The hush alerts you. As soon as your car and driver deposits you on Sköldungagatan in the tony quarter of Ostermalm in Stockholm, you’re aware that you’re enveloped in the kind of space and calm befitting a neighborhood comprised of ambassadorial residences and well-heeled homeowners such as the King Midas of pop music, the prolific producer Max Martin whose songs have sold more than 135 million records.
This is the kind of space and calm that only money can afford and yet ostentation is not evident here. Instead, you will find the sort of stately stone mansions with brick walls and heavy doors that serve as signposts for successful lives. In spite of its elite substantiality, the neighborhood is surprisingly accessible and guests at Ett Hem are but a leisurely stroll from the center of Stockholm.
Ett Hem (meaning “a home” in Swedish) was the erstwhile residence of a cultured bibliophile couple whose art connoisseurship has been perpetuated in the transformation of the 1910 Arts & Craft structure into its current incarnation as luxury lodging.

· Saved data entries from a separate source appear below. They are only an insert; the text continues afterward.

Computed values

With r²SCAN, we obtain for EuLaGe2O7 [#5] an effective density of valence states at 300 K of 9.3e+20 per cm³, a distance to the next valence band of its spin of 0.00 eV and a distance to the valence top of the other spin of 0.58 eV.

With r²SCAN, we obtain for IrCa3O6 [#148] an effective density of valence states at 300 K of 8.4e+20 per cm³, a distance to the next valence band of its spin of 0.00 eV and a distance to the valence top of the other spin of 0.06 eV.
## BaMoBiO6 (space group P312)
rMS-RPBEl results
electronic DOS in a window of about ±0.2 eV centered on the Fermi energy: 0.315 states/eV per atom

## YIr2Zn (space group R3m), lattice parameters set to YCo2Zn values
PBEsol results
electronic DOS in a window of about ±0.2 eV centered on the Fermi energy: 0.919 states/eV per atom
Fermi-surface average of vF: 2.650 10⁵ m/s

Task: estimate the HSE06 result for Cm$_{3}$Os$_{2}$O$_{10}$ (P-1, no. 2).
Answer: calculated lowest direct bandgap 0.92 eV

Q: What does HSE06 give for P4N4Cl8 (P42/n)?
A: The calculated lowest direct bandgap is 5.48 eV and the calculated SOC-corrected band gap is 5.43 eV.

Task: estimate the HSE06 result for C$_{8}$H$_{8}$Cl$_{2}$O$_{4}$S (P-1, no. 2).
Answer: calculated lowest direct bandgap 4.36 eV and calculated SOC-corrected band gap 4.33 eV

Q: What does HSE06 give for VO(AsO$_{4}$) (P2$_{1}$/c, no. 14)?
A: The calculated lowest direct bandgap is 4.00 eV and the calculated SOC-corrected band gap is 3.99 eV.

Q: What does HSE06 give for Li$_{2}$PdP$_{4}$O$_{12}$ (P-1, no. 2)?
A: The calculated lowest direct bandgap is 4.12 eV and the calculated SOC-corrected band gap is 4.03 eV.

Task: estimate the HSE06 result for La$_{2}$ZnSnS$_{5}$ (Cmc2$_{1}$, no. 36).
Answer: calculated lowest direct bandgap 1.37 eV, calculated SOC-corrected band gap 1.09 eV and calculated smallest same-k valence-to-conduction gap with SOC 1.37 eV

Task: estimate the HSE06 result for Cs$_{4}$SrSn$_{3}$Se$_{9}$ (R3, no. 146).
Answer: calculated lowest direct bandgap 2.63 eV, calculated SOC-corrected band gap 2.58 eV and calculated smallest same-k valence-to-conduction gap with SOC 2.58 eV

Q: What does HSE06 give for KCo(SeO4)2 (C2/m)?
A: The calculated lowest direct bandgap is 2.97 eV.

Task: estimate the HSE06 result for vacancy-ordered double perovskite Rb$_{2}$PdCl$_{6}$.
Answer: calculated lowest direct bandgap 2.29 eV and calculated SOC-corrected band gap 2.25 eV

Task: estimate the HSE06 result for ZnPtIrO$_{6}$ (P-31c, no. 163).
Answer: calculated lowest direct bandgap 1.19 eV

Q: What does HSE06 give for double perovskite La$_{2}$NiIrO$_{6}$?
A: The calculated lowest direct bandgap is 1.42 eV.

Task: estimate the HSE06 result for Bi2AlCrO6 (R3).
Answer: calculated lowest direct bandgap 3.72 eV and calculated SOC-corrected band gap 3.29 eV

Q: What does HSE06 give for K2U2HfSe6 (C2/m)?
A: The calculated lowest direct bandgap is 0.70 eV.

Task: estimate the HSE06 result for Cs3Ca2Br7 (I4/mmm).
Answer: calculated lowest direct bandgap 5.82 eV and calculated SOC-corrected band gap 5.56 eV

Task: estimate the HSE06 result for CuBSeS (Cc, no. 9).
Answer: calculated lowest direct bandgap 2.37 eV and calculated SOC-corrected band gap 2.36 eV

Task: estimate the HSE06 result for MgV$_{2}$Se$_{4}$ (C2/m, no. 12).
Answer: calculated lowest direct bandgap 1.46 eV

Q: What does GW (G0W0@r²SCAN) give for Mg$_{2}$Ti$_{3}$O$_{8}$ (P6$_{3}$mc, no. 186)?
A: The calculated lowest direct bandgap is 5.06 eV, the Z(VBM) is 0.74 and the spectral weight of the quasiparticle peak at the CBM is 0.74.

Q: What does r²SCAN+rVV10 give for CsKLi2Te2 (P4mm)?
A: The calculated lowest direct bandgap is 2.75 eV and the calculated SOC-corrected band gap is 2.43 eV.

Task: estimate the r²SCAN result for Ba$_{2}$LaF$_{7}$ (Cm, no. 8).
Answer: calculated lowest direct bandgap 6.09 eV

Task: estimate the GW (G0W0@r²SCAN) result for BaZnP$_{2}$O$_{7}$ (P-1, no. 2).
Answer: calculated lowest direct bandgap 7.88 eV, Z(VBM) 0.80, spectral weight of the quasiparticle peak at the CBM 0.86, calculated SOC-corrected band gap 7.88 eV and calculated smallest same-k valence-to-conduction gap with SOC 7.88 eV

Task: estimate the HSE06 result for BiMnS$_{2}$Br (C2/m, no. 12).
Answer: calculated lowest direct bandgap 2.61 eV and calculated SOC-corrected band gap 1.93 eV

Task: estimate the HSE06 result for NpSeI (Pmmn).
Answer: calculated lowest direct bandgap 2.26 eV

Task: estimate the r²SCAN+U result for LiCo(SO$_{4}$)(OH) (P2$_{1}$/c, no. 14).
Answer: calculated lowest direct bandgap 3.59 eV

Q: What does HSE06 give for Tl$_{2}$CaMgCl$_{6}$ (C2/m, no. 12)?
A: The calculated lowest direct bandgap is 5.08 eV, the calculated SOC-corrected band gap is 4.73 eV and the calculated smallest same-k valence-to-conduction gap with SOC is 4.80 eV.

Computed values

Task: estimate the MACE-MPA-0 (machine-learned potential) result for Ca1 Pd1 Y2 (space group P4/mmm).
Answer: formation energy -0.38 eV/atom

crystal  space group  method  remark  formation energy referenced to the Pm phases of In₃GaSe₄ and In₃GaS₄ [meV per atom]
In3GaSeS3  Pm  HSE06+D3(BJ)-ATM  doubtful: it includes the strain energy of another functional's geometry  4.176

With r²SCAN, we obtain for Nb2ZrY2B10 (P6mm) a bulk modulus of 228 GPa. With r2SCAN, of the electrons alone, at long wavelengths, we obtain for LiF (Fm-3m) a birefringence of 0.000 and a refractive index of 1.412. In experiments on it, the refractive index is 1.36 (at 3500 nm). Calculations on CsSr2I5 (P21/c) with HSE yield a theoretical least direct gap of 4.72 eV, a theoretical band gap with spin-orbit coupling of 4.42 eV, a density of 4.51 g/cm³ and an energy above competing phases of 12 meV/atom. Calculations on BeCuO2 (P4_2/mmc) (temperature: 300) with Boltzmann equation in the hybrid HSE06 yield a mean width of the phonons, as a share of their frequency, at 300 K by the Boltzmann equation in HSE06 of 0.47 % and a share of the lattice thermal conductivity that is tunnelling between modes at 300 K by the Boltzmann equation in HSE06 of 0.48 %.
DFT results

crystal & space group & theory & result \\
\hline
La$_6$CuIn$_2$ & P$\bar{6}$2m & r²SCAN & intraband plasma frequency 1.85 eV; r.m.s. Fermi speed 2.19 ×10⁵ m/s; ρ·λ 36.5 ×10⁻¹⁶ Ω m²; lowest free-carrier plasma energy 1.28 eV; max. plasma freq. 2.64 eV; electrical resistivity times electron mean free path (ρ·λ) for transport along the best axis 20.0 ×10⁻¹⁶ Ω m² \\
Pt$_2$O$_2$F$_3$ & C2/c & r²SCAN & Pt–O nearest-neighbor distance 1.99 Å; Pt–F nearest-neighbor distance 2.04 Å \\
Cs$_3$TbDy$_2$Se$_6$ & C2/m & r²SCAN+rVV10 & electron band mass 0.46 m_e \\
La2Ir3PtGa4 & P-4m2 & r²SCAN & elastic shear modulus 39.3 GPa; elastic modulus (E) 108 GPa; ν 0.37; mass density 11.6 g/cc; incompressibility K 142 GPa; universal anisotropic index 0.06 \\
At the PET-OMat-S+D3(BJ) (machine-learned potential) level, trigonal PbZnI₄ in P3m1, trigonal (remark: without LO-TO splitting) shows a highest zone-center phonon of 155 cm-1.
According to r2SCAN meta-GGA, orthorhombic Mn₃Bi₂O₈ in Cmce, orthorhombic has a largest spin moment on one atom of 3.720 μB.
According to DFT-LDA, hexagonal ordered Si₀.₅Sn₀.₅ in P6₃/mmc, hexagonal has a density of states within about 0.2 eV of the Fermi level of 0.523 states/eV per atom and a mean Fermi velocity of 9.484 10⁵ m/s.
At the r2SCAN meta-GGA level, trigonal InGa₂BN₄ in P3m1, trigonal (under an applied pressure of 8 GPa) shows a hole mass (harmonic mean over directions) of 0.553 m_e.
According to DFT (PBE), HoY2Co9Al6 in P6/mmm has a lattice constant a of 8.967 Å and a lattice constant c of 3.825 Å.
At the PET-OMat-S (machine-learned potential) level, tetragonal MgCdSn₂P₄ in I4̄, tetragonal (+3% (001) biaxial strain, out-of-plane dimension fixed) shows an energy relative to the unstrained cell of 16.28 meV/atom and a mean in-plane stress, positive in tension of 3.137 GPa.
At the DFT (PBEsol) level, hexagonal zirconium(III) nitride in P6₃/mmc, hexagonal (remark: doubtful) shows a mean Fermi velocity of 5.643 10⁵ m/s.
According to DFT (PBEsol), tetragonal PbCaSn₂O₆ in P4/mmm, tetragonal has a density of 7.248 g/cm³, a mean distance to the nearest neighbour of 2.190 Å, a lattice constant a of 5.731 Å, a lattice constant c of 4.050 Å and a mean distance from the Sn site to its 6 nearest neighbours of 2.026 Å.
According to DFT (PBEsol), orthorhombic YAgSe₂ in P2₁2₁2₁, orthorhombic has a hole mass (harmonic mean over directions) of 0.486 m_e.
According to PET-MAD-S 1.6 (machine-learned potential), monoclinic Ag₂In₂SeS₃ in C2, monoclinic has a volume of 25 Å³/atom.
At the SCAN level, orthorhombic Pt₂Pd₂GeSi in Pmmm, orthorhombic shows a density of states within about 0.2 eV of the Fermi level of 0.285 states/eV per atom.
At the DFT (PBE) level, tetragonal Ca₂ScNbO₆ in P4/mmm, tetragonal shows an electron effective mass of 0.42 m_e.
Calculated properties

A (110)-oriented surface of Pb$_2$HfSe$_4$ (Pbam) was studied in r2SCAN+rVV10, where its surface energy equals 0.32 J/m2.

The (110) surface of Be2GeSiN4 (Pmc21) was studied in r2SCAN meta-GGA, where its surface energy equals 2.71 J/m2.

Within GGA-PBEsol, a (312)-oriented surface of Ta$_6$AlSn (Pm$\bar{3}$) is found to have a surface energy of 2.32 J/m2.

Within GGA-PBEsol, a (0001)-oriented surface of MgSi$_9$C$_9$ (P3m1) (remark: may be polar) is found to have a surface energy of 1.85 J/m2.

Within r2SCAN meta-GGA, a (0001)-oriented surface of Ir$_3$Sn$_2$Bi (P$\bar{6}$2m) (another termination) is found to have a surface energy of 1.19 J/m2.

A (100)-oriented surface of Be$_5$CO$_5$ (Cm) was studied in r2SCAN meta-GGA (remark: may be polar), where its surface energy equals 1.00 J/m2.

A (001)-oriented surface of CsRh$_2$P$_2$ (I4/mmm) was studied in r2SCAN meta-GGA, where its surface energy equals 0.34 J/m2.

Within r2SCAN meta-GGA, a (213)-oriented surface of ScSbO$_4$ (I$\bar{4}$m2) is found to have a surface energy of 1.36 J/m2.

Ett Hem’s owner, Jeanette Mix and her husband, worked closely with architect Anders Landstrom and designer Ilse Crawford, as well as landscape architect Ulf Nordfjell, to honor the Scandinavian aesthetics of Arts and Crafts painter/designer Carl Larsson. That’s a mouthful of illustrious names, the end result of which has been the creation of a home away from home for those clients seeking something more personal than a luxury hotel.
The resultant twelve-room residence is marked by interiors filled with the best of Scandinavian design, as if accumulated over the years by family members and curators on retainer. A cocktail cabinet in the drawing room is outfitted with gold-plated cocktail accouterments. The wooden trestle table in the kitchen is made for a midnight “fika.”
Rooms and suites within the residence exhibit the crisp lightness of Swedish summers and the cool tones of winter light. A sumptuous Swedish sauna and hot stone slab offer a particularly inviting refuge during a Stockholm freeze.
Throughout Ett Hem, there’s something of a Bloomsbury atmosphere, albeit one filtered through the design eyes and technology needs of the 21st century. The commodious kitchen leads onto a splendid courtyard garden of the sort where Virginia Woolf’s Clarissa Dalloway would be found cutting flowers for the evening dinner.
Fireplaces and tiled stoves, alongside the use of materials such as sheepskin, Gotland stone, and oak create an amalgam of German gemütlichkeit and Danish hygge that makes you want to occupy the premises for life. You could be very happy here in your new life with your new spouse. This could be your home, the one you’ve always known you were looking for, you’d know it when you found it – and here it is.
A member of Small Luxury Hotels of the World, Ett Hem has collected numerous accolades since its inception, including a listing on Conde Nast Traveler‘s “Hot List.”